Eastnor Big Chill 2005

22 August 2005 · Weblog · music · bigchill · music · eastnor

It’s been a few weeks since this year’s Big Chill at Eastnor Castle and I’ve had some time to reflect.

I’ve been to every Big Chill they’ve had at Eastnor and they’re always good fun… This year’s was a little different though. To be perfectly honest, the line-up was sub-standard. Who were the headliners? I can’t really remember - none of them made much of an impression. What about the other acts? The best were the ones I’d either heard or seen before: London Elektricity, Bonobo, Emiliana Torrini, Hextatic, Ukelele Orchestra, Alice Russell, Benny Sings…

There were only a couple of surprises in there for me: Roisin Murphey and Fat Freddy’s Drop. Roisin is a loon but fantastic with it and Fat Freddy’s are totally unique. Now, both those acts were awesome but therein lies the disappointment - in previous years I’ve come away with dozens of records on my shopping list. This year I came away with two.

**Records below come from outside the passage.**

| compound | space group | case | lab value | functional | remark | result |
|---|---|---|---|---|---|---|
| CrTiCN | R3m | -2% biaxial strain in the (0001) plane | - | WC | not the ground state | density of states within about 0.2 eV of the Fermi level 0.710 states/eV per atom; mean Fermi velocity 2.153 10⁵ m/s; spin polarisation near the Fermi level 41.37 %; largest spin moment on one atom 0.879 μB |
| ScTa | No. 164 | on the lattice of TiTa | - | GGA-PBE | - | density of states within about 0.2 eV of the Fermi level 1.082 states/eV per atom; mean Fermi velocity 2.481 10⁵ m/s |
| AuNiAl$_4$ | No. 66 | - | - | PET-OMat-S (machine-learned potential) | - | lowest optical phonon at the zone centre (negative if imaginary) 52.86 cm⁻¹ |
| Cd2FeGe2O7 | P-421m | - | - | r²SCAN | - | largest spin moment on one atom 3.790 μB |
| SnVS2Se2 | - | sheet, on the lattice of SnHfS2Se2 | - | DFT-LDA | - | density of states within about 0.2 eV of the Fermi level 0.575 states/eV per atom; spin polarisation near the Fermi level 6.15 %; largest spin moment on one atom 0.266 μB |
| Ga$_2$SiTe | No. 156 | +1% biaxial strain in the (0001) plane | - | PET-OMat-S+D3(BJ) (machine-learned potential) | - | energy relative to the unstrained cell 1.966 meV/atom; mean in-plane stress, positive in tension 1.211 GPa |
| ReSSe | No. 160 | on the lattice of WSSe | - | PBE+D3(BJ) | - | mean distance to the nearest neighbour 2.439 Å; mean distance from the Re site to its 6 nearest neighbours 2.473 Å |
| ordered In$_{0.5}$Ga$_{0.5}$S$_{0.25}$Se$_{0.75}$ | No. 156 | -2% biaxial strain in the (0001) plane | - | r²SCAN+D3(BJ) | - | theoretical smallest direct gap 1.481 eV |
| YSc$_2$GaN$_4$ | No. 160 | R3m order with 30% unlike pairs | - | GGA-PBE | - | formation energy -1.32 eV per atom |
| ordered Sn$_{0.25}$Si$_{1.25}$Ge$_{0.5}$C | No. 156 | -1.5% biaxial strain in the (10-10) plane | - | PET-MAD-S 1.6 (machine-learned potential) | - | volume 14.0 Å³ per atom |
| PbSnSeTe | No. 160 | -3.6% biaxial strain in the (0001) plane, other dimensions held | - | TPSS | - | theoretical band gap 0.00 eV |
| IrNiGeSi | No. 26 | +3.6% uniaxial strain along [001], other dimensions held | - | MS2 | - | density of states within about 0.2 eV of the Fermi level 0.354 states/eV per atom |
| LaTaN$_2$O | No. 69 | +2% uniaxial strain along [010] | - | GGA-PBEsol | - | volume 13.1 Å³ per atom |
| wurtzite Si$_{0.5}$Ge$_{0.5}$ | - | - | - | DFT-LDA | - | volume 20.9 Å³ per atom |
| hexagonal La2O3 | P-3m1 | - | - | GGA-PBE | doubtful | hole mass (harmonic mean over directions) 2.086 m_e |
| tin(II) oxide | - | 2D slab, +1% uniaxial strain along a shortest lattice vector | - | GGA-PBEsol | - | ionization energy 5.50 eV |
| Sn$_4$Ge$_9$C$_3$ | No. 156 | - | - | GGA-PBEsol | - | density 5.768 g/cm³; mean distance to the nearest neighbour 2.244 Å; lattice constant a 3.864 Å; lattice constant c 25.93 Å; mean distance from the C site to its 4 nearest neighbours 2.234 Å |
| CoPtCu$_2$ | No. 99 | - | - | SCAN | - | density of states within about 0.2 eV of the Fermi level 0.520 states/eV per atom; mean Fermi velocity 4.374 10⁵ m/s; spin polarisation near the Fermi level -36.61 %; largest spin moment on one atom 1.984 μB |
| ordered PbHf$_{0.5}$Ti$_{0.5}$O$_3$ | No. 87 | -2.25% biaxial strain in the (001) plane | - | HSE | doubtful: the step to a band edge, which was taken from another method's bands, may not hold here | theoretical smallest direct gap 3.487 eV |
| ordered Cd$_{0.5}$Hg$_{0.5}$Se | No. 156 | - | - | HSE | - | theoretical band gap 0.20 eV |
| fluorite titanium(IV) oxide | - | - | TiO2 (anatase, I41/amd): smallest direct gap = 3.98 eV (experiment quoted from earlier work) | DFT-LDA | - | theoretical smallest direct gap 1.752 eV |
| MoPtNiAl$_3$ | No. 38 | -1.2% uniaxial strain along [100] | - | r²SCAN | - | longest distance from Mo to its first shell of neighbours 2.963 Å; mean transverse strain 0.472 % |
| ZrS3 | P21/m | -2% biaxial strain in the (001) plane | - | r²SCAN+D3(BJ) | - | volume 20.2 Å³ per atom |
| Zr$_2$MoRh$_3$ | No. 166 | +1.5% biaxial strain in the (0001) plane | - | GGA-PBEsol | - | density of states within about 0.2 eV of the Fermi level 0.962 states/eV per atom |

Calculated properties

| crystal | space group | system | theory | remark | result | measured |
|---|---|---|---|---|---|---|
| Ti3TaAl2C2 | P3m1 | on the lattice of Ti3TaIn2C2 | DFT-r2SCAN | - | average nearest-neighbor distance ⟨d_NN⟩ 2.359 angstrom; mean distance d_avg of the 12 nearest atoms from the Al site 3.057 angstrom | - |
| Rh₃Ca₂ | Immm | - | DFT-r2SCAN | - | V/N 20.3 Å3/atom | - |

The funny thing is though, I had easily as good a time this year as I did last year. Why? Where the standard of the main stages seems to have dropped, everything else about the festival has grown up. The bars had great line-ups, with well-known DJs playing all day every day. Fat Tuesdays was particularly good, (my highlights there being Brewster and Belson, Andy Smith, Bugz in the Attic, Soul Jazz and Yam Who?) but the Strongbow tent rocked too. Then there was the more-surreal-than-usual Art Trail and the crazy circus tent thing that I didn’t make it into but everyone’s raved about since.

I completely expect next year’s festival to be a belter. All they need is to get the live line-up back to the level it’s been at for the previous years and maintain the goings on around the periphery. I have every confidence that they’ll do it.

Oh, but PLEASE Big Chill, get more parking attendants for the Monday! It took 4 hours to get off-site last year and over an hour this year simply because the one chap there manning the gate (understandably) couldn’t cope with ten thousand cars.